Reasons for balanced budgets
1. Balance budget prevents gigantic debt burdens: Balanced budget is used by all government to prevent gigantic or painful debt burdens.

2. It prevents financial insecurity: Balanced budget does prevent financial security in the company.

3. It helps to control expenditure: Balanced budget is used by government to control financial expenditure.

4. Reduction in interest payment on loans: Balanced budget equally helps to reduce interest on payment of loans.

5. It helps to curb excessive borrowing: Balanced budget equally helps to prevent excessive borrowing by government.

6. It aids or increases savings: Balanced budgets are generally known to increase savings by government.

Meaning of surplus and deficit budgets
1. Surplus Budget: A budget surplus occurs when government spending is less than government revenue in a given period of time. In other words, a budget is called surplus when the total estimated revenue is more than the proposed expenditure. In this kind of budget, not all estimated revenue is proposed to be spent in that year, meaning that there will be reserve.

2. Deficit Budget: A budget deficit occurs when the government spending exceeds government revenue in a given period of time, usually a year. In other words, a budget is called deficit when the government's total proposed expenditure for a period of time is more than the total estimated revenue.

When it refers to federal government spending, a budget deficit is also known as the "national debt".  The opposite of a budget deficit is a budget surplus and when inflows are equal to outflows, the budget is said to be balanced.

Ways of financing deficit budget and their effects
The ways of financing deficit budget include the followings:
1. By a country's bound: Budget deficit is financed by a country's bound. In some countries, it is financed by treasury bills, notes and bonds. This is the government's way of printing money. When more money is pumped into circulation, the supply exceeds the demand.





2. Through public loans made by government: This is the second solution for financing the budget deficit. This is done in order to make up for supplementary expenditure not covered by current revenues.

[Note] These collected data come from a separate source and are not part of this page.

DFT results

compound, symmetry, case, theory, remark, result
fcc titanium, -, -, TPSS, -, mean density of states in a window of roughly ±0.2 eV centred on EF 1.680 states/eV per atom; mean Fermi speed 3.344 10⁵ m/s
FeNiB2, Pmc21, +2.25% shear strain between [001] and [010], PBEsol, doubtful, mean density of states in a window of roughly ±0.2 eV centred on EF 0.229 states/eV per atom
rhombohedral TaNbC2, "R-3m, No. 166", -1.5% uniaxial deformation along [1-100], r²SCAN, -, mean density of states in a window of roughly ±0.2 eV centred on EF 0.318 states/eV per atom; mean Fermi speed 7.892 10⁵ m/s
orthorhombic PtIrSi2, "Pmn21, No. 31", +2% biaxial strain parallel to (001), r²SCAN, -, mean density of states in a window of roughly ±0.2 eV centred on EF 0.127 states/eV per atom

tin(II) telluride (space group Pnma, orthorhombic) / HSE06 / computed direct band gap: 0.70 eV / computed fundamental gap including spin–orbit effects: 0.18 eV; vs expt.: SnTe (NaCl type, Fm-3m): band gap = 0.18 eV (at L), band gap = 0.18 eV (300 K)
germanium ditelluride (space group I-42d, tetragonal) / r²SCAN+rVV10 / computed direct band gap: 1.17 eV
Gd4Si2O7S3 (space group I41/amd, tetragonal) / HSE06 / computed direct band gap: 3.39 eV
LiSi6N4 (space group Cc) / r²SCANh / computed direct band gap: 2.43 eV / mass density: 2.69 g/cc / energy relative to the most stable decomposition products: 63 meV atom⁻¹
BaCdH4 (space group Pnma, orthorhombic) / HSE06 / computed direct band gap: 3.49 eV
ordered AlSb0.25As0.75 (space group P-43m, cubic) / HSE06 / computed direct band gap: 1.36 eV
alpha-Al2O3 (space group R-3c) / PBE0 / computed direct band gap: 8.90 eV / mass density: 4.00 g/cc / energy relative to the most stable decomposition products: -347 meV atom⁻¹; vs expt.: band gap = 8.8 eV (α, 300 K), density = 3.99 g/cm³ (hexagonal-rhombohedral, ceramic)
BiIrMo3O12 (space group R-3, rhombohedral) / HSE06 / computed direct band gap: 3.09 eV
Computed values

KBaGaC₆ (potassium barium gallium carbide) (space group P3̄m1) by r2SCAN+rVV10 → ΔEf -0.19 eV per atom
Mg3CrV4P16O48 (space group P2) by r2SCAN+U → ΔEf -2.52 eV per atom
Ag3Ga2Te5 (space group C2) by r2SCAN → ΔEf -0.26 eV per atom
BaSrSF2 (space group P3m1) by r2SCAN → ΔEf -3.48 eV per atom
K2YBiTe4 (space group P2/m) by r2SCAN+rVV10 → ΔEf -1.19 eV per atom
intermetallic NiCu₂Al₃ (space group R3m) by r2SCAN → ΔEf -0.32 eV per atom
intermetallic Pd₄Pt₄Ga (space group I4/mmm) by r2SCAN → ΔEf -0.21 eV per atom
Na₃ScGe₂Se₆ (space group C2) by r2SCAN+rVV10 → ΔEf -1.09 eV per atom
intermetallic ThRu₃ (space group R3̄m) by r2SCAN → ΔEf -0.18 eV per atom
Y2TeO6 (space group P42/mnm) by HSE06 → ΔEf -2.57 eV per atom
Ba₂Gd₅Bi₂Te₅ (barium gadolinium bismuth telluride) (space group I4/mmm) by r2SCAN → ΔEf -1.52 eV per atom
In₁₂Ga₁₁Si₂P₂₃ (space group P3m1) by HSE06 → ΔEf -0.34 eV per atom
Li₂MgSiTe₃Se (space group Pc) by r2SCAN → ΔEf -0.85 eV per atom
In₃W₂Se₇ (indium tungsten selenide) (space group P6̄) by r2SCAN → ΔEf -0.63 eV per atom
Ti2Ga5Ge (space group P4/nmm) by r2SCAN → ΔEf -0.36 eV per atom
intermetallic ScPd₇ (space group Cmmm) by r2SCAN → ΔEf -0.46 eV per atom
Au₇In₈SbSe₁₆ (space group Pm) by HSEsol → ΔEf -0.40 eV per atom
Co2NbSn (space group Fm-3m) by r2SCAN → ΔEf -0.13 eV per atom
Sc9Al (space group P-6m2) by r2SCAN → ΔEf -0.03 eV per atom
LaNi₈P₂₄ (lanthanum nickel phosphide) (space group Pm3̄) by r2SCAN → ΔEf -0.38 eV per atom
Magnéli phase tetravanadium heptoxide by HSE06 → ΔEf -2.68 eV per atom [experiment: formation enthalpy -631 kcal/mol (298 K)]
boron oxide (space group P6̄) by r2SCANh → ΔEf -2.53 eV per atom [experiment: B2O3 (α, hexagonal, P3121): formation enthalpy -302 kcal/mol (298 K)]
Li₁₀BaLa₄Al₄SiO₂₀ (space group Cm) by PBE0 → ΔEf -2.84 eV per atom
strontium nickel niobate (space group P3̄c1) by r2SCAN+U → ΔEf -3.06 eV per atom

Calculated properties

* Hf₃CdHg₂Ga₆ (No. 12): DFT (r2SCAN) volume 18 Å³/atom
* ReNi₇ (No. 225): TM (remark: doubtful) formation energy 0.1 eV/atom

* MgZnTiO₄ (space group #91): r2SCAN formation energy -2.8 eV/atom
First-principles data

Within DFT-PBEsol, L11 PtCu is found to have a V/N of 13.4 Å^3/atom. AlB2-type titanium diboride (at 3 GPa) was studied in PET-OMat-S (machine-learned potential), where its V/N equals 8.5 Å^3/atom. Measurements on TiB2 (P6/mmm) at ambient pressure find a volume of 8.55 Å³/atom (diffraction).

Calculated properties

With r²SCAN, we obtain for AlB3O6 [P1] a net magnetization of 0.00 μ_B/atom.
Calculations on Li4Sn3O8 [C2/m] with r²SCAN yield a net magnetization of 0.00 μ_B/atom.
Calculations on CaThNi4 [F-43m] with r²SCAN yield a net magnetization of 0.00 μ_B/atom.
Calculations on YSn [I4_1/amd] with r²SCAN yield a net magnetization of 0.00 μ_B/atom.
With r2SCAN+rVV10, we obtain for CaBiO2Cl [P4mm] a net magnetization of 0.00 μ_B/atom.
Calculations on CsCuSe3 [P-1] with r²SCAN yield a net magnetization of 0.00 μ_B/atom.
With GGA-PBE, we obtain for Ni3InH [P63/mmc] a net magnetization of 0.00 μ_B/atom.
With r2SCAN+rVV10, we obtain for Cu2ZnSiSe4 [Pmn2_1] a net magnetization of 0.00 μ_B/atom.
With GGA-PBE, we obtain for Y2ScB5 [Cmcm] a net magnetization of 0.00 μ_B/atom.
Calculations on Cr3O4 [I4_1/amd] with r2SCAN+U yield a net magnetization of 0.00 μ_B/atom.
Calculations on FeGeP [Pmn2_1] with r²SCAN yield a net magnetization of 0.00 μ_B/atom.
With GGA-PBE, we obtain for scheelite-type BaWO4 a net magnetization of 0.00 μ_B/atom.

| compound | symmetry | functional | remark | energy of mixing ΔE_mix (reference states: GdNi₄In and GdPd₄In, both in space group F-43m) [meV per atom] |
|---|---|---|---|---|
| GdNiPd₃In | No. 160 | DFT-PBEsol | doubtful: the cell and its end members may not have kept one structure | -2.201 |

[r2SCAN ΔSCF on r2SCAN+rVV10 geometries] amorphous SiO2 with 4.1 Si-CH3 groups/nm², C atom (in CH3; bonded to 3 H, and to Si of the surface) of reacted AlMe3 (split into C2H6Al (on O) and CH3 (on Si)), adsorbed at a surface density of 0.69 × 10¹⁴ per cm² (remark: not checked against measurements; one small patch, and a learned potential made the glass; other products may be lower): core-level C 1s binding-energy shift (relative to C bonded to 3 H and Al in gaseous AlMe3) = -0.17 eV, initial-state part of the C 1s shift (relative to C bonded to 3 H and Al in gaseous AlMe3) = 0.72 eV, final-state (screening) part of the C 1s shift (relative to C bonded to 3 H and Al in gaseous AlMe3) = -0.89 eV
First-principles data

With DFT-PBEsol, we obtain for the ordered Mg₀.₂₅Zn₀.₇₅O (100) surface [I4/mmm] (8.5 Å film) a surface energy γ of 0.8 J m⁻².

compound & space group & system & theory & calculated energy band gap [eV] & experiment \\
\hline
SnSi2 & I4/mmm & -2.25% biaxial strain in the (110) plane, other dimensions held & PBEsol & 0.00 & - \\
ordered K0.5Li0.5TaO3 & Pmm2 & +1.6% uniaxial strain along [010], other dimensions held & LAK & 2.75 & - \\
SiO2 & C2/c & +0.8% uniaxial strain along [001] & PBEsol & 5.64 & unstrained SiO2 (phase not stated): band gap = 9.0 eV (indirect) \\
Sn3Bi2 & Pn-3m & +3% uniaxial strain along [111] & PBE & 0.00 & - \\
AgCuS2 & P21/c & +2.4% biaxial strain in the (001) plane & PBE & 0.00 & - \\
w-BN & P63mc & +2% uniaxial strain along [1-100], other dimensions held & PBE & 5.22 & unstrained BN (hexagonal, P63/mmc): band gap = 6.4 eV (approximate) \\
LiPSe2 & Cc & - & HSE06@PBE & 1.46 & - \\
SbNbBi2Cl2 & P3m1 & - & PBE+D3(BJ) & 0.00 & - \\
MgHf2O5 & Cmcm & - & HSE06@PBE & 6.54 & - \\
Ag2CuSn & Pmm2 & - & r2SCAN+D3(BJ) & 0.00 & - \\
In4PAs2Sb & Pm & - & PBE & 0.00 & - \\
CdSnO2 & P4mm & on the lattice of MgSnO2 & HSE06@PBE & 1.02 & - \\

Effects of Financing deficit budgets
1. Increasing level of prices: The level of prices of goods and services tend to be on the increase as a result of excessive amount of money in circulation.
2. It causes a decrease in the purchasing power of people: Budget deficit causes a reduction in the real income or purchasing power of people.
3. It causes inflation: The emergence of inflation is caused by too much money in circulation chasing few goods and services.
4. It causes depreciation of currency
5. It leads to decrease in social and economic life of citizen.
6. It encourages importation of goods.